Before going to that, though, Mr. Chairman, I would like to take a moment to express my deep appreciation to both the work of my chairman and his ranking member putting together what I consider to be overall a very, very fine bill. I know of Mike Simpson's concern about those issues that relate to our environment and the interior especially. He is a fabulous chairman, assisted today by a very, very fine young person who is his staff director, not so young as he used to be, Dave LesStrang. But this fine bill also is put together by a cross-section of great staffers who are doing all they can to improve the conditions in which we live.
I rise to oppose this amendment in no small part because Ken Calvert and I over the years have shared the same problem. We live in a region known as the Inland Empire, and it is surrounded by beautiful, beautiful mountains. It's a wonderful area; but during much of our lifetime, indeed for decades, for 250 days-plus a year you could not see the mountains. How come? It wasn't because of the fog. It was because of 7 million automobiles starting their engines in Los Angeles and that which was spewed out going up against the mountains crystallizing with sunlight creating a thing called air pollution or smog. Indeed, the battle against air quality problems began many, many years ago for us, efforts to create a new standard of regulatory enforcement that would make a difference in the region.

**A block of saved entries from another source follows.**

DFT results

Task: estimate the HSE06 hybrid DFT result for kesterite Cu2ZnGeTe4.
Answer: cell volume per atom 27.5 A^3/atom

Task: estimate the HSE06 hybrid DFT result for triclinic ZnCd3As4P4 (space group P1).
Answer: maximum zone-centre vibrational frequency of the computational cell 383.6 cm-1 and ΔH_mix relative to CdAsP (I212121) and ZnAsP (I212121) 5.509 meV/atom

Q: What does r2SCAN meta-GGA give for monoclinic K2HOCl (space group P21/m) (uniaxial strain ε = -1% along [001])?
A: The cell volume per atom is 20.9 A^3/atom.

Task: estimate the DFT-LDA result for hexagonal Sn3C (space group P63mc).
Answer: ΔE_f 0.56 eV/atom

Task: estimate the AM05 result for trigonal B2NP (space group P3m1) ((11-20) plane strained biaxially by +3%).
Answer: calculated VBM–CBM gap 0.23 eV

Task: estimate the PET-MAD-S 1.6 (machine-learned potential) result for rhombohedral Ca2AuO2Cl (space group R-3m).
Answer: elastic stiffness constant C44 16.70 GPa, Poisson's ratio from the Hill-averaged bulk and shear moduli 0.341, polycrystalline longitudinal elastic wave velocity v_l 4.316 km/s, isotropic aggregate V_S 2.121 km/s and θ_D^el 265.7 K

Task: estimate the AM05 result for trigonal IrPt5Ni3 (space group P31m).
Answer: cell volume per atom 13.5 A^3/atom

Q: What does r²SCAN+SOC give for rhombohedral Zr2VMo2 (space group R-3m)?
A: The cell volume per atom is 17.5 A^3/atom.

Today, you can see that beautiful valley almost every day of the year because of the progress that we have made in terms of cleaning the emissions from mobile sources. We are very proud of the fact that we've controlled stationary sources. It is easy to point a finger at the big smoke stack and say, Oh, my God, that's the problem. Indeed, we have solved 99 percent of all those emissions, and air quality still is a challenge.
When you come to this question today, we are talking about serious efforts to improve the emissions that come largely from trucks, but diesel-using engines and those emissions have a tremendous impact upon air quality as well.
Over the years, all of our efforts have saved I don't know how many tens of thousands of lives because we have improved the conditions in which these people have to live and breathe. But to suggest that we ought to begin to break down the progress being made on these engines by way of this relatively easy but, I must say, simplistic kind of transfer is a very, very big mistake.
So, Mr. Chairman, in the strongest way I urge our members to vote ``no'' on this $50 million transfer and recognize it's a lot more important to save the lives of those breathing foul air than to give a pittance to a very important environmental problem.